App Name: Sir Sampleton


Available for iOS devices on the App Store for for $2.99.

The Gist

Sir Sampleton is an easy-to-use musical sampling keyboard application available for iOS devices. If you want to record your cat meowing and then play it back to the tune of “O Canada” over a lo-fi hip-hop beat, this is the app for you.

Learning to Use

On initial launch after installing, a modal overlay is presented with instructions for basic use. These are enough to get started for the casual user, and the remainder of the settings and actions (saving banks of samples, tweaking sample length and tuning, etc.) are straightforward enough to figure out as needed for more advanced users. Tapping the red button starts recording a new sample with animated visual feedback overlaid on the piano keys indicating audio level, followed by a flourish when the recording stops.

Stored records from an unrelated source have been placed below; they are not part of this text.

crystal  symmetry  system  theory  EA [eV]
As2 Li4 Sr1  R3̄m, rhombohedral  (112̄0) face, 4.4-Å-thick slab  HISS  2.1
AgPb2ClBr4  C2/m  (100) surface, 17.8 Å film  HSE06  4.1
As2 Zn1  P4₃2₁2, tetragonal  (001) face, 4.8-Å-thick slab  SCAN+rVV10  3.6
Pb4 Se5 Sn1  C2/m, monoclinic  (100) face, 18.6-Å-thick slab  HSE06  3.8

compound	symmetry	theory	theoretical band gap with SOC [eV]
LaScIr	Pnma, #62	r2SCAN	0.00
Sc5CuAu4	P4/mmm, #123	r2SCAN	0.00
CaTaAs2	R-3m	r2SCAN	0.00
Ir2CrAl	P4/mmm, #123	r2SCAN	0.00
GeSbTe3	R3m, #160	r²SCAN+rVV10	0.00
TaGa2Al	I-4m2, #119	r2SCAN	0.00
Ca2Pd5SnGe2	P4/mbm	r2SCAN	0.00
MnPt6Al5	C2/m, #12	r2SCAN	0.00
Ba2PdPtZn6	Fm-3m, #225	r2SCAN	0.00
Rh2AuGe	P4/mmm, #123	r2SCAN	0.00
Y4GaTeS2	P2/m	r2SCAN	0.00
Hf3TiTe8	R-3m	HSE06	0.00
Pd2Pt6Al	P42/mnm	r2SCAN	0.00
HfNbMn	I4mm	r2SCAN	0.00
ordered Ba1.5Ca0.5Sb	Immm, #71	HSE06	0.00
ordered Hf2.5Zr0.5N2	C2/m, #12	r2SCAN	0.00
barium bismuth tantalate (BaBi2Ta2O9)	Cmc2_1, #36	HSE06	3.74
TiV4Ir5	Pmma, #51	r2SCAN	0.00
Cu6MnCm4S10	P-1, #2	r2SCAN	1.54
La2MgAu4Sn	P-3m1, #164	r2SCAN	0.00
Zr2Fe2Ir2GaAl	P-4m2	r2SCAN	0.00
Y3BiP2	P-3m1, #164	HSE06	0.00
LaYSb2	R-3m, #166	HSE06	0.00
La2CuHfS5	Cmc2_1, #36	r2SCAN	0.00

A limited selection of lo-fi drum tracks can be played while the user jams simultaneously on two octave-range keyboards, using either one or two different recorded samples (or in combination with one of the built-in piano/synth/flute sounds). Part of the design and appeal of Sir Sampleton is that it is simple enough for a child to pick up and use, but is highly customizable for more advanced use.

Controls and User Interface

All control elements are treated as keys rather than buttons–they respond immediately on a touch event rather than when the user lifts from the surface (or in Cocoa Touch terms, actions are tied to touchDown events rather than touchUpInside events). This makes sense for the piano keys, but is a little unusual for buttons on the various control and setting screens, making them seem a little jumpy compared to standard iOS behavior. Though this is a great app, the user experience for some control aspects could be smoothed out a bit. For example, when adjusting the tempo of a rhythm loop, the loop starts over rather than simply speeding up mid-loop. This is a little jarring and can cause the user to loose the groove a bit.

Controls for most settings behave like radio buttons, with each option represented with a custom visual cue or matched pair of “ON”/”OFF” indicators. Only one device orientation is supported (landscape right). Sir Sampleton makes good use of the mobile platform in that it is a dead simple application that does one thing very well. While it might be nice to be able to import sounds from a computer, swap sample files with your friends, or turn Sir Sampleton into a multi-track recording studio, these features would clutter up the experience of something that works very well as it is, and is fun to use.

Unexpected Behavior

I wasn’t able to break the app, but did get some odd behavior under what I would consider to be edge-case touch scenarios. For example, tapping a button for one of the option/control screens while holding down a piano key allows you to sustain a note while trying to adjust settings. You can even slide your finger around to play different notes while the piano keys are hidden from view.

In The Marketplace

There are a number of other music sampler applications, but like many music apps, they are often a) more expensive, and b) more complicated to use. Sir Sampleton is a limited but expressive tool that takes no time to set up. Customer reviews in the App Store are overwhelmingly positive, averaging 4.5/5 stars.